It was also supposed to help with rapid decompression of audio in games too. But that never took off. Game software was doing its own thing with, lo & behold, FM OPL3! Or digitized audio via a publisher's both proprietary algorithms and open source methods. And then there was MIDI, which was 10x more popular and already an accepted standard for working with samples.

 

And Creative intended it to be used for QSound, some sort of soundscape with a 180-degree sound field. Allowing you to place instruments and sounds anywhere on the stage in front of you. The forerunner to Creative's EAX.

 

The chip itself was pretty short lived in the consumer ecosphere since CPU speeds were increasing by leaps and bounds. And it was fixed-function. Not really adaptable to any new compression standards. Though "upgradable" by having the host CPU call functions from the ASP itself. A grey area - which is natural as tech evolves.

 

Furthermore, it being sold an add-on meant that not everyone would have it. And we all know software publishers like and tend to write for the common base installs.

 

One of my spare SB16 boards has the chip soldered-on as does the AWE32. Rumor had it that CL had a stock of the chips and decided to use them till they ran out. Then provided drivers that had the same functionality using host CPU.

 

Overall consumer level software support was sparse and it was going away by the time Windows 95/98 got underway. Absorbed into the CPU and chipset like AC'97, MMU, on-board graphics. With the advent of DirectSound I don't think any trace of that ASP exists.

*Activity*:
Decide whether each of these statements agrees with the text about the sound chip, answering yes or no and quoting the words that settle it. 1. MIDI was less popular than the chip's audio decompression. 2. The sound field of QSound covered 180 degrees. 3. The chip could easily be adapted to new compression standards.

*Supplied material*:
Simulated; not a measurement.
{"formula": "LiF", "space_group": "Fm-3m", "property": "the optical frequencies, with the atoms that move in each", "method": {"name": "lattice dynamics at Γ, starting from the crystal as relaxed in PBE0", "program": "our DFT code", "run_in": "PBE0", "as_run": ["Our DFT code calculated the vibrations at Γ by perturbation theory in PBE0, for the relaxed crystal."], "in_general": "The harmonic frequencies at the zone centre of the primitive cell are calculated in the ground state's own method and magnetic order, for a metal or an insulator. They leave out the longitudinal shift, anharmonicity and the rest of the zone, so they can't show that a crystal is stable. Against 15 or more crystals' measurements, r²SCAN's and HSE06's highest frequency was typically 2 or 3% off, more if soft. Our DFT code gives the force constants, or VASP the forces on displaced atoms, from which our own scripts take them. The scripts impose the crystal's symmetry and the acoustic sum rule, and find the modes."}, "notes": ["Our DFT code calculated the vibrations at Γ by perturbation theory in PBE0, for the relaxed crystal."], "structure": {"cell": {"a": 4.009}, "sites": [["Li", "4a", 0, 0, 0], ["F", "4b", 0.5, 0.5, 0.5]], "relaxed_in": "PBE0", "starting_structure": "a measured one from the Crystallography Open Database"}, "values": {"lowest_optical_vibration_at_Γ_in_cm⁻¹": 290, "highest_vibration_at_Γ_without_the_longitudinal_shift_in_cm⁻¹": 290}, "notes_on_the_results": {"notes": ["Optical vibrations at Γ in cm⁻¹: 290 (×3). Its kinetic energy is 73% Li and 27% F. In a polar crystal these are the transverse frequencies.", "Each element's frequency in cm⁻¹, if one of its atoms moved in every primitive cell, all in step, with the other atoms held, as a root mean square over sites and directions: Li 248 and F 150. That leaves out the forces between an atom and its own copies, the nearest 2.8 Å away, so an atom that moved alone could be far faster. The root mean square of all the frequencies at Γ, with the three acoustic ones as zero, is 205 cm⁻¹."]}, "run_times": {"this_calculation": ["Our DFT code, PBE0 DFPT Γ-point phonons with their ground state (2 atoms, 8×8×8 k-mesh): 16 s on 16 vCPUs (Intel Xeon)."]}}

*Task answer*:
1. No: "MIDI, which was 10x more popular and already an accepted standard for working with samples".
2. Yes: "some sort of soundscape with a 180-degree sound field".
3. No: "Not really adaptable to any new compression standards".